OK, let's get this out of the way; I am adding a new commandment to my blog: Thou shalt never mention Brett Farve again. If I have to acknowledge from henceforth he will be referred to as "He-Who-Must-Not-Be-Named". Anyone who mentions "You-Know-Who" by name will be subject to arrest and punishment.

Now that we have taken care of one egotistical, narcissistic, attention starved, and slightly neurotic athlete, let's talk about another (jk, I love LeBron, lol). Because this was a relatively
low-key story, I feel it is my responsibility as a journalist to look at it from every angle, dig up every detail and be more unbiased than Bill O' Reilly is with Barack Obama (seriously, this is a big story, how could no one have covered or discussed this). Anywho, LeBron jolted his dried up ex-team, the Cleveland Cavaliers, for his new, sexy team, the Miami Heat. LeBron saw a greater opportunity and took it; no one should blame him for it. LeBron joins Chris Bosh and Dwyane Wade to form the most powerful trio since the Father, the Son and the Holy Ghost (I hereby christen these guys the Justice League! Great moniker, right!?).

But, as in all relationships, there is the break-uper and the break-upee. The Cleveland Cavaliers were the break-upee (as evidenced by this letter from Cavs owner Dan Gilbert, you can practically smell the tears and the vodka). In a recent interview with GQ, LeBron finally responded to said letter, "I don't think he ever cared about LeBron." I give LeBron extra points for referring to himself in the third person (He's like Lord Voldermort; he refers to himself in the third person, and he is better than the rest of us). However, LeBron is wrong; Dan Gilbert loved LeBron. He needed LeBron; it's like getting hit with divorce papers after 40 years of marriage. Dan became a shut in, he did not like going out, and he took his partner for granted; meanwhile LeBron stayed in shape, stayed in-tune with pop culture (thanks to my blog) and finally got tired of his loyality being assumed. To save a doomed marriage, Dan allowed him to stay out all hours of the night, come home when he felt like it, and even made sure his dinner was ready when he finally came home from with lipstick on his collar and a missing tie (ok, I am taking this a little too far).
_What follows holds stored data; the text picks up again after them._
DFT results

Q: What does TASK give for SrZrO2Te (space group P4mm) (remark: doubtful)?
A: The hole eff. mass (directional harmonic avg.) is 0.822 m0.

Q: What does HSE06 give for Co2Zn2Ge (space group P-3m1)?
A: The D(E) averaged from about 0.2 eV below to about 0.2 eV above E_F is 0.371 states/eV per atom.

Task: estimate the SCAN+rVV10 result for ReVS3Te (space group P3m1).
Answer: volume per atom 19.7 A^3/atom

Task: estimate the PBEsol result for MoSnS2Te2 (space group C2) (remark: doubtful: it relaxed to a cell whose proportions differ from the given one's by over 8%).
Answer: volume per atom 33.9 A^3/atom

{"compound": "MnPdAl2", "space_group": "P4/mmm", "system": "(110) surface, 8.0 Å film", "method": "PBEsol", "mean distance to the nearest neighbour [Å]": 2.569, "distance between the film's outermost nuclei [Å]": 6.201, "shortest distance between two atoms [Å]": 2.496}
{"compound": "CaPtAl2", "space_group": "R3m", "system": "(11-20) slab, 8.6 Å film", "method": "PBEsol", "work function [eV]": 3.88}
{"compound": "La4Rh", "space_group": "I4_1/amd", "system": "strontium replacing lanthanum, 1 in 24", "method": "rev-vdW-DF2", "remark": "doubtful: it includes the strain energy of another functional's geometry", "substitution energy [eV]": 0.40}
{"compound": "Fe5Ni", "system": "(010) film, about 15 Å thick ({110} on the underlying cubic axes)", "method": "HSE06", "remark": "not the ground state", "computed band gap [eV]": 0.00}
{"compound": "Mg3Sc6O", "space_group": "R-3m", "system": "neutral antisite magnesium on the scandium sublattice (site 1 of 2), 40-atom cell", "method": "HSE06", "density of states within about 0.4 eV of the Fermi level [states/eV per atom]": 0.895}
{"compound": "ordered Zr2CTe0.5Se0.5", "space_group": "P-6m2", "method": "r2SCAN", "density of states within about 0.4 eV of the Fermi level [states/eV per atom]": 0.239}
{"compound": "AgCu", "space_group": "R-3m", "system": "(11-20) slab, 4.1 Å film", "method": "EAM (force field)", "surface energy [J/m²]": 1.19}
{"compound": "MgHg2STe2", "space_group": "Cm", "system": "Se substituting for Te (next to 3 Hg and 1 Mg), 1 in 12", "method": "PBEsol", "substitution energy [eV]": -0.27}
{"compound": "VW2B2", "space_group": "P4/mbm", "system": "Sn substituting for V, 1 in 6", "method": "HISS", "density of states within about 0.4 eV of the Fermi level [states/eV per atom]": 0.285}
{"compound": "NbTi5Si6", "space_group": "Immm", "system": "neutral Si vacancy (site 1 of 3), 24-atom cell", "method": "PBEsol", "density of states within about 0.4 eV of the Fermi level [states/eV per atom]": 0.673}
{"compound": "Y6RuSb2", "space_group": "P-62m", "system": "(10-10) slab, 21.1 Å film", "method": "HSE06", "density of states within about 0.2 eV of the Fermi level [states/eV per atom]": 0.668}
{"compound": "KGaPo2", "space_group": "I4/mcm", "system": "germanium replacing gallium, 1 in 8", "method": "HSE06", "remark": "doubtful", "computed widest gap near the Fermi level [eV]": 0.265, "net spin moment of the cell [μB]": 1}
{"compound": "CaGa2Sn", "space_group": "Pnma", "system": "magnesium replacing tin, 1 in 8", "method": "vdW-DF2", "density of states within about 0.4 eV of the Fermi level [states/eV per atom]": 0.291}
{"compound": "YScSe2", "space_group": "R-3m", "system": "chlorine replacing selenium, 1 in 14", "method": "OFR2", "density of states within about 0.4 eV of the Fermi level [states/eV per atom]": 0.580}
{"compound": "Zr2Sn3S5Se5", "space_group": "P1", "system": "phosphorus replacing sulfur (site 1 of 5), 1 in 10", "method": "PET-MAD-S 1.6+D3(BJ) (machine-learned potential)", "substitution energy [eV]": 2.21}
{"compound": "Cs4IrS4", "space_group": "C2/m", "method": "HSEsol", "remark": "not the ground state", "computed band gap [eV]": 0.84}
{"compound": "In2GaAs3", "space_group": "Cmc2_1", "system": "(100) slab, 12.3 Å film", "method": "PBEsol", "computed band gap [eV]": 0.79}
{"compound": "SnBiSe3", "space_group": "P21/m", "system": "(010) surface, 8.1 Å film", "method": "r2SCAN", "ionization energy [eV]": 5.17}
{"compound": "Pd2Au4In3", "system": "(001)-oriented film, about 8 Å thick (on the ordered crystal's own axes), with Sn for the outermost In", "method": "WC", "work function [eV]": 4.61}
{"compound": "La6Pd9Au3SiSb11", "space_group": "C222", "method": "r2SCAN", "density of states within about 0.4 eV of the Fermi level [states/eV per atom]": 0.356}
{"compound": "Ti4WAl2C3", "space_group": "R3m", "system": "neutral antisite aluminum on the tungsten sublattice, 40-atom cell, from the pure elements", "method": "PET-MAD-S 1.6 (machine-learned potential)", "formation energy [eV]": 0.65}
{"compound": "NiFe2Se4", "space_group": "C2/m", "system": "(110) surface, 9.9 Å film", "method": "BEEF-vdW", "remark": "doubtful: it includes the strain energy of another functional's geometry", "surface energy [J/m²]": 0.39}
{"compound": "Ga6NP2As3", "space_group": "C2", "system": "neutral hydrogen at an interstitial site, 36-atom cell, from the pure elements", "method": "r2SCAN", "formation energy [eV]": 0.83}
{"compound": "SrHfPt", "space_group": "P4/nmm", "system": "(100) surface, 7.0 Å film", "method": "HSE06", "density of states within about 0.2 eV of the Fermi level [states/eV per atom]": 0.599}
DFT results

Formula & Case & Method & Remark & Diffusivity of surface scattering, 1 - p (0 if perfectly specular) & one surface's contribution to (ρ − ρ0)d in a thick film, averaged over all current directions [μΩ cm nm] & Excess resistivity × film thickness per surface, thick-film limit, for current flow along [010] [μΩ cm nm] & Excess resistivity × film thickness per surface, thick-film limit, for current flow along [100] [μΩ cm nm] & per-defect diffuse scattering cross section [Å²] & Resistivity-thickness product increment from surface defects, per unit areal density (1 nm⁻²), referenced to the clean surface [μΩ cm nm] \\
\hline
MnP-type NiSi(001) (Si-term.) + 1 N(ads) per cell & termination with the outermost layer 0.59 Å above the (Ni) layer beneath it, 103 Å² surface supercell & r2SCAN + Boltzmann transport & this method missed its lab check on pure metals; the bare face reconstructs in this cell & 0.718 & 12.70 & 18.53 & 6.94 & 30.0 & 5.31 \\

Dan believes if he can't have LeBron, no one can! He cried, yelled, cursed; heck, the only thing he did not do is set himself on fire like the Roman wives when their husbands died (he did beg, this guy is an accurate re-enactment of Dan Gilbert). I am sorry to break it to Dan but...LeBron has found someone else; someone younger, better looking, and dude, let's face it, it's South Beach (you can frown if they want but tell me if you want to live in a city nicknamed, "The Mistake By the Lake")! So Dan, if you are reading this (I know you are) listen: You have to let LeBron go; I know it's hard. Who knows, maybe you will luck up and find someone who likes you for you (not likely but hey, hope springs eternal). Maybe after you put down the Jack Daniels and Orange Juice, you will realize this break-up was for the best. You will get back in shape, start dating again and maybe even come face-to-face with LeBron and talk about the good times. But, until then, stay strong!

Wednesday, August 11, 2010

I'm Back!!!!

Hi everybody! I know, I know, it's been too long! I stopped writing without any explanation but I assure you this blog was not canceled (this blog is critically acclaimed; though that did not save Arrested Development) but fear not; for I am back and better than ever. It has been brought to my attention that I broke one of my ten commandments but believe me when I say I will never break them again(I have given myself one hundred lashes; they were very painful and it just stopped hurting to sit down).

So, the one-trillion dollar question: Donte', how was your summer? Well, I saw the majestic black dolphins of Quahog, I traveled to Colorado and learned how to rap in Spanish, I planted an idea in the mind of a prominent basketball player (I even met this guy), and last but not least I wrote a book but that was nothing compared to everything else. I guess the next question is: How did I pay for all of these trips? Well...(I am not proud of myself; I got a chest contusion after too many chest bumps) but that's neither here nor now, the important part is that my summer was awesome (though I will never be able to bro-out ever again)!

So, for all the sports blogs that have started up in my absence and thought I would not come back, I am telling you to CEASE AND DESIST (That's right, I just used all caps). This is your only warning: If you continue I am coming after you, Michael Corleone style (that was a bit extreme, I take it back...kinda)! I am serious when it comes to my return; I'm hungrier than Mike Tyson after eating his opponents children and angrier than a Mel Gibson voicemail. I'm focused and ready to give the bloggersphere the unfiltered truth (well, as much as humanly possible). There's nothing else to say...I'm back!